The primary driver for this was an "over-the-side" deployment scenario, but this would work just as well for a moonpool deployment. The skid accommodates the control cabin, the power pack, the gooseneck and all ancillary equipment in its transport mode. Prior to use, the control cabin was lifted off the skid and replaced by the tubing reel, which partially balanced the weight of the tubing when deployed over the side. The cabin can be located in a number of places around the skid within a 30-ft (9-m) radius of the power pack, giving flexibility depending on vessel layout. The main transport skid was 40-ft (12.2-m) long by 12-ft (3.65-m) wide, weighing approximately 80,000 lb; so although it is a permit load, it can be transported by conventional truck. The use of a spreader beam gives a single point DNV-certified lift for offshore lifting.
The power pack, injector, gooseneck, and control cabin were all effectively standard components. The reel was also standard in the way it functions, but the dimensions are unique to meet the criteria outlined above.
Deployment challenges
The main issue associated with deploying the coiled tubing as a down-line in deepwater environment is the impact of current on the coiled tubing string and the vessel movement. This impact results from wave action, which can cause fatigue in the pipe string. In downhole applications, high-cycle fatigue is not an issue, since the tubing is constrained by the well, but in open water this is not the case.
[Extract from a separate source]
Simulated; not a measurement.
{"formula": "CaVSbO6", "space_group": "P-31c", "property": "refractive index and optical absorption", "method": {"name": "r²SCAN by independent particles, moved to HSE06's gap, without excitons, local fields, phonons or spin–orbit coupling", "program": "dft", "known_error": "In our tests on 54 crystals with direct gaps over 1.2 eV, it missed the refractive index measured below the gap by 3% on average, while Abbe numbers were about a quarter too high, and absorption near the edge was often only half the measured."}, "notes": ["If p, d or f levels of Sb form a band edge, spin–orbit coupling mixes them, which can brighten a weak or forbidden transition, though not one that parity forbids.", "The onsets share the error of HSE06's gap. In our tests on 25 oxides of early transition metals to which it gave 2 to 4 eV, HSE06 missed the measured gap, mostly an edge of absorption, by 0.4 eV on average, and was usually too wide.", "The remaining notes are on the crystal's structure and ground state.", "In our tests on thirteen oxides of pentavalent V, the gap in r²SCAN was from 13% narrower than the measured one to 30% wider, and more often wider."], "structure": {"cell": {"a": 5.121, "c": 9.995}, "sites": [["Ca", "2b", 0, 0, 0], ["V", "2c", "1/3", "2/3", 0.25], ["Sb", "2d", "2/3", "1/3", 0.25], ["O", "12i", 0.0143, 0.3825, 0.1435]], "relaxed_in": "r²SCAN", "starting_structure": "a calculated one from the Alexandria database"}, "values": {"refractive_index_at_long_wavelengths": 2.16, "electronic_permittivity": 4.66, "refractive_index_at_589_nm": 2.28, "refractive_index_at_589_nm_by_polarisation": {"across c": 2.34, "along c": 2.16}, "birefringence_at_long_wavelengths": 0.158, "birefringence_at_589_nm": 0.18, "abbe_number": 12, "onset_of_direct_absorption_at_1_per_μm_eV": 3.37, "onset_above_band_gap_eV": 0.2, "onset_of_direct_absorption_at_10_per_μm_eV": 3.56, "direct_absorption_at_589_nm_per_μm": 0, "efficiency_of_an_ideal_solar_cell_0.5_μm_thick_by_direct_absorption_percent": 1.8}, "ground_state": {"method": "r²SCAN", "program": "dft", "energy_above_hull_meV_per_atom": 87, "magnetic_order": "none"}, "notes_on_the_results": {"notes": ["Every transition is moved up by 1.12 eV, which makes the least direct gap 3.24 eV, as in HSE06. The band gap in HSE06 is 3.18 eV, and without phonons nothing is absorbed between the two.", "The transition across r²SCAN's least direct gap, at Γ, is forbidden or nearly so: its Kane energy 2|p|²/m is under 0.01 eV. The first transition at that point whose mean Kane energy is 1 eV or more lies 0.62 eV higher.", "The polarisations' onsets lie close together: their spread, from where one reaches 1 per μm to where all do, is 0.02 eV.", "Up to 10 eV, the mean ε₂, smoothed by 0.1 eV, has peaks of 7.1 at 4.0 eV, 6.0 at 7.5 eV, 4.2 at 8.7 eV and 2.0 at 9.8 eV.", "Sunlight (AM1.5G) offers 1.1 mA/cm² above the band gap of 3.18 eV, of which a film 500 nm thick on a mirror, with no reflection at its front, absorbs 0.7 by direct transitions. With only the radiative loss of a perfect absorber with that gap, a film's efficiency would be 1.8%."]}, "run_times": {"this_property": ["HSE06 single point with band energies (18 atoms, 48 k-points, bands at 4 k-points): 38 s on 16 vCPUs (AMD EPYC).", "r²SCAN single point with independent-particle optics (18 atoms, 75 k-points, 145 bands, k·p interpolation between the k-points): 51 s on 4 vCPUs (AMD EPYC).", "r²SCAN single point with independent-particle optics (18 atoms, 75 k-points, 1 k-point for the optics, 46 empty bands): 12 s on 4 vCPUs (AMD EPYC).", "Together these used 14 vCPU-minutes."]}}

Historically, several projects have been carried out in the relatively benign environment of the Gulf of Mexico. The calm sea state and relatively weak currents have not caused any major issues with the coiled tubing, even in deployments lasting several weeks. However, in more aggressive sea states, this has the potential to impact the coiled tubing and limit its working life.
The first project in which these more extreme conditions were encountered required the project team to look at this in more detail. In order to assess this potential impact, extensive modeling was carried out to determine the effect of different conditions on the coiled tubing string and the entire jumper system across to the pipeline end termination.
Modeling was undertaken using OrcaFlex to look at deployment analysis, in-place analysis, and high-cycle fatigue. This software requires the following inputs in order to model the behavior of the coiled tubing:
• Detailed physical parameters of the coiled tubing and all the equipment attached to the end of the string in the various deployed conditions
• Metocean data
• Vessel data and details of the hang-off point for the coiled tubing
• Response amplitude operator data for the vessel.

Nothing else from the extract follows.